Investigations into the violent death of an entire family in their Gibraltar home point to the murderer being the mother. It appears from the forensic evidence that her husband died having died trying to shield their small children from the attack.
British national John Shannon, 31, from Liverpool and his 37-year-old wife Anarda de la Caridad Pérez Friman - originally Cuban but a Spanish citizen - her unnamed four-year-old daughter from a previous relationship with Danish national Rene Kristtoffersen, and John and Anarda's six-week-old baby daughter Eve were found stabbed to death in an apartment they had borrowed from a friend in the Boschetti's Steps area of the Rock.
The family had lived in Estapona, in the province of Málaga for some years and were on holiday for a few days in Gibraltar, according to police in the British enclave, and had planned to go back to the UK for a trip to introduce the new baby to the family.
Top UK Home Office pathologist Nathaniel Carey, who travelled from London to perform the autopsies, confirms John's fatal injuries were sustained when he tried to protect the two little girls from their knife-wielding mother. He and the children sustained mortal wounds to the neck. Anarda, after killing all three of them, slit her wrists, the pathology report claims.

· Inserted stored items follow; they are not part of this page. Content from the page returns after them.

With DFT-PBE, we obtain for tetragonal dimanganese antimonide an electronic DOS in a window of about ±0.4 eV centered on the Fermi energy of 0.858 states/eV per atom and a maximum site-projected spin moment of 3.308 μ_B. When Mn2Sb (P4/nmm) is measured, the ordered moment is 3.87 μB (Cu2Sb type, for Mn, M(II) site).

Calculations on the Ag-Au-Sn-Bi compound Ag2Au7Sn2Bi (P3m1, no. 156) (on the lattice of Ag2Cu7Sn2Bi) with DFT-PBE yield an electronic DOS in a window of about ±0.4 eV centered on the Fermi energy of 0.193 states/eV per atom.

With LAK, we obtain for the Au-Cu-Sn compound AuCuSn2 (R3, no. 146) an electronic DOS in a window of about ±0.4 eV centered on the Fermi energy of 0.337 states/eV per atom.

Calculations on NaCu3Ru2S6 (C2/m) (+3.38% shear strain between [100] and [010]) with DFT-PBEsol yield an electronic DOS in a window of about ±0.4 eV centered on the Fermi energy of 0.523 states/eV per atom.

With PBE+D3(BJ), we obtain for TaWMo2S8 (tantalum tungsten molybdenum sulfide) (Pmm2, no. 25) (+1.6% uniaxial strain along [001]) an electronic DOS in a window of about ±0.4 eV centered on the Fermi energy of 0.226 states/eV per atom, a ΔE vs. the undeformed cell of 2.842 meV/atom and a uniaxial stress (tension positive) of 3.325 GPa.

Calculations on CsMnP (cesium manganese phosphide) (P4/nmm, no. 129) (spins alternating (100) planes) with DFT-PBEsol yield an electronic DOS in a window of about ±0.4 eV centered on the Fermi energy of 0.673 states/eV per atom, a maximum site-projected spin moment of 2.633 μ_B and a total energy relative to the ferromagnetically initialized calculation of -7.21 meV per Mn atom. Experiment gives CsMnP (P4/nmm) an ordered moment of 3.55 μB (powder, for Mn, 5 K, neutron diffraction).

Calculations on ordered WSnS1.5Se2.5 (Pm, no. 6) with PBE+D3(BJ) yield an electronic DOS in a window of about ±0.4 eV centered on the Fermi energy of 0.381 states/eV per atom.

With DFT-PBE, we obtain for Zr5CuSb3 (zirconium copper antimonide) (P63/mcm, no. 193) an electronic DOS in a window of about ±0.4 eV centered on the Fermi energy of 0.619 states/eV per atom.

Calculations on Nb2CN (P4/mmm) with DFT-r2SCAN yield an electronic DOS in a window of about ±0.4 eV centered on the Fermi energy of 0.411 states/eV per atom.

With DFT-PBE, we obtain for Sn5Pb7Si4 (tin lead silicide) (P3m1, no. 156) an electronic DOS in a window of about ±0.4 eV centered on the Fermi energy of 0.295 states/eV per atom.

Calculations on ordered Hf0.5Ti0.5WO4 (Cmmm, no. 65) (+1% uniaxial strain along [001], other dimensions held) with DFT-r2SCAN yield an electronic DOS in a window of about ±0.4 eV centered on the Fermi energy of 0.381 states/eV per atom, a ΔE vs. the undeformed cell of 1.456 meV/atom and a uniaxial stress (tension positive) of 4.533 GPa.

Calculations on CSi2 (P3m1, no. 156) with DFT-PBEsol yield an electronic DOS in a window of about ±0.4 eV centered on the Fermi energy of 0.207 states/eV per atom.

Calculations on In3Cu5O4 (indium copper oxide) (P2, no. 3) with DFT-PBE (remark: doubtful) yield an electronic DOS in a window of about ±0.4 eV centered on the Fermi energy of 0.185 states/eV per atom.

Calculations on Ta5MoC6 (tantalum molybdenum carbide) (C2/m, no. 12) (at 20 GPa) with DFT-r2SCAN yield an electronic DOS in a window of about ±0.4 eV centered on the Fermi energy of 0.312 states/eV per atom.

With DFT-PBE, we obtain for Ni9Al2Ge (nickel aluminum germanide) (P-3m1, no. 164) (remark: doubtful) an electronic DOS in a window of about ±0.4 eV centered on the Fermi energy of 0.787 states/eV per atom and a degree of spin polarisation around EF of -20.44 %.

Sources close to the family - including Kristtoffersen, who lives on the Costa del Sol - claim Anarda was suffering from post-natal depression and was given to psychotic episodes.
The Royal Gibraltar Police said at the time of the gruesome discovery that they 'were not looking for anyone else' in connection with the crime. This initially led the Spanish press to jump to conclusions that the wife had become a victim of gender violence, largely due to three other high-profile cases of marital murder having hit the headlines that week.
But the reality, say detectives, was the other way round - it was the husband who had lost his life in a horrific episode of domestic violence.
The family were found when their friend who had lent them the apartment, an Australian man, returned home with his young children and saw blood seeping out from under the door. When he tried to get into his rented flat, Anarda's body was blocking the entrance.
Officers called out to the crime scene were said to be so distressed they needed counselling afterwards, which was provided by the Gibraltarian government, led by Chief Minister Fabián Picardo QC. Speaking of the tragedy, Picardo said that 'as a husband and father', he was 'in total shock'.
Gibraltar had not been the scene of a murder in nearly five years until then.
Police said the circumstances of the Gibraltar case 'appeared pretty cut and dried' before Dr Carey examined the bodies, but that it was 'standard procedure' to conduct an autopsy before a verdict was passed.
Postpartum depression is reported to affect between one in 10 and one in seven new mothers, but the UK's Royal College of Psychiatrists and the British charity Pre- and Post-Natal Depression Advice and Support (PANDAS) say post-natal psychosis, which is what Anarda was said to be suffering from, is extremely rare. Statistics show that it affects fewer than one in 1,000 women.